Arousal and Consent, A Story of Compromise

Heina wrote a great post the other day about the fact that genital arousal is not the same thing as consent, and that attraction is a very different question from arousal (this is something that gets talked about in the asexual community quite a bit: most asexuals can be aroused but don’t feel attraction, and are also capable of giving consent despite the fact that they don’t feel sexual attraction).

Heina uses a lot of great examples, like the fact that someone can be raped while aroused, or that some people may want to have sex but their parts just aren’t quite cooperating. I want to look at one other example here and in particular look at the conversations that surround a particular kind of sexual situation and its consent/ethical dimensions.

I have talked a lot about situations in which one partner has a higher sex drive than the other and the fact that no one owes sex to another person ever. One of the common responses I get from people when I say that I don’t want to have sex if I’m not aroused is that I need to compromise and if I just go with it then eventually I’ll get in the mood and it will feel good.

When someone is NOT aroused but is willing to compromise with their partner and engage in sex (consent, are attracted), most people are 100% able to understand that whether a person is hard or lubricated is not equivalent to whether or not they’re interested in having sex. It’s incredibly common wisdom (especially in conservative circles that often espouse the idea that men can’t be raped because if they’re hard they consented), it’s considered very normal advice to tell a woman to make herself available whether she wants sex or not.

This kind of situation sheds some light on the ways that we already recognize what Heina is talking about, but I think that what Heina is talking about can also be a helpful addition to how to handle differing sex drives and situations in which one partner is not immediately interested in sex. First, there are times when your body just isn’t going to respond in the ways you’d like it to. You might be distracted, anxious, sick, tipsy, or something else that means even if intellectually you really want to have sex, you just can’t quite make it happen. Heina brings up a specific example of not being to orgasm during certain times of the month. There’s nothing wrong with realizing that even if you love your partner and are willing to compromise about a lot of things, you don’t want to try to push your body when it really won’t respond.
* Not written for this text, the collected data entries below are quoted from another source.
{"compound": "ScIn2Al3N6", "space_group": "P31m", "system": "(10-10) surface, 14.8 Å film", "method": "DFT (PBE)", "remark": "doubtful: it includes the strain energy of another functional's geometry", "surface energy per unit area [J m-2]": 1.3}
{"compound": "MgMnN2", "space_group": "I-42d", "system": "(110) surface, 6.4 Å film", "method": "DFT (PBEsol)", "remark": "doubtful", "surface energy per unit area [J m-2]": 1.4}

We ran HSE06+D3(BJ) on monoclinic SnHfS₂Se₂ in Cm, #8 (-3% uniaxial strain along [001]) and found that its volume is 23 Å³/atom. We ran HSE06 on trigonal PbSWO₆ in P3, #143 and found that its volume is 15 Å³/atom. We ran r²SCAN on monoclinic GaIn₂P₂Sb in Cm, #8 and found that its volume is 27 Å³/atom. We ran PET-OMat-S (machine-learned potential) on tetragonal GaAl₂N₃ (gallium aluminum nitride) in I4̄m2, #119 (+2.4% uniaxial strain along [100]) and found that its volume is 11 Å³/atom.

Simulation summary

- Co2SiGe3 [Pn-3m]: DFT-LDA bulk modulus 160 GPa
- GaAlTe2 [Pnma]: GGA-PBEsol (remark: doubtful) static permittivity 26.4
- NiSbO2 [C222_1], +3% uniaxial strain along [100], other dimensions held: PBEsol+DMFT largest lasting moment of a d shell in the paramagnet 0.925 μB, largest instantaneous moment of a d shell 1.048 μB
- W8AlGa3 [Immm]: GGA-PBEsol volume 15.3 Å³/atom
Sn2RuNiLa (I-4m2) / r2SCAN / lowest zone-centre optic mode frequency (negative when imaginary) 80.68 1/cm / ρph(300 K) in the ab plane 52.11 uOhm cm / phonon-limited electrical resistivity ρc at 300 K 29.99 uOhm cm / electron-phonon mass enhancement parameter λ 0.433 / electron mean free path (EMFP) at 300 K 4.333 nm
Pb2GeSi7 (Imm2) / r2SCAN (remark: without LO-TO splitting) / maximum zone-center phonon frequency (no LO-TO splitting) 463 1/cm
Al4GaAs4P (I-4m2) / PET-OMat-S (machine-learned potential) / bulk modulus K 68 GPa
Cu2AgAsS4 (I-42m) / PBEsol / elastic stiffness c44 33.10 GPa / polycrystalline Poisson's ratio ν (Hill average) 0.353 / aggregate compressional wave velocity VP 4.865 km/s / vt (polycrystal) 2.317 km/s / Debye temperature from elastic constants 291.0 K
CaRbCsI4 (I4mm) / r2SCAN / calculated Eg 4.14 eV
Pb2Ag2LaSr (P-3m1) / LDA / D(E) averaged from about 0.2 eV below to about 0.2 eV above EF 0.501 states/eV per atom
Zr2La2O5Se2 (I4/mmm), at 6 GPa / HSE06 (remark: without LO-TO splitting) / maximum zone-center phonon frequency (no LO-TO splitting) 879 1/cm
HfCu2MgTe4 (I-42m), -2% biaxial strain in the (001) plane / LC-ωPBE / calculated min. direct gap 6.218 eV
Au3AgY2Mg2 (I4mm) / TM / atomic volume 20.1 A^3/atom
ZnW2Ti3 (Cmmm) / r2SCAN / electron-phonon mass enhancement parameter λ 0.695 / electron mean free path (EMFP) at 300 K 3.237 nm
BeMgSi2P4 (I-4) / r2SCAN / bulk modulus K 89 GPa
InAu6Mg (P-6m2) / PBEsol / bulk modulus K 140 GPa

But the second point that Heina really hits on that is an important addition to the conversation about differing sex drives is that communication is hugely important because each individual is the authority on their own body and what their responses mean. This is supposedly a very basic element of consent, but it seems to be overlooked fairly often.

A lot of people put different amounts of importance on what their body is doing, some people feel more capable of letting their body adjust to the situation. Everyone’s body is different and reacts to things differently and each person knows their body best. That means it’s part of the conversation and both you and your partner get to choose what your body’s behavior means to you. No one else gets to interpret it for you.

For me personally, trying to get in the mood to please a partner is a horribly anxiety ridden experience that usually results in resentment and a complete inability to get out of my own head. For other people it can be a great experience. But there is no right answer as to what “not turned on yet” means, just as “is physically aroused” doesn’t have a set meaning.

We all get to define our boundaries for ourselves.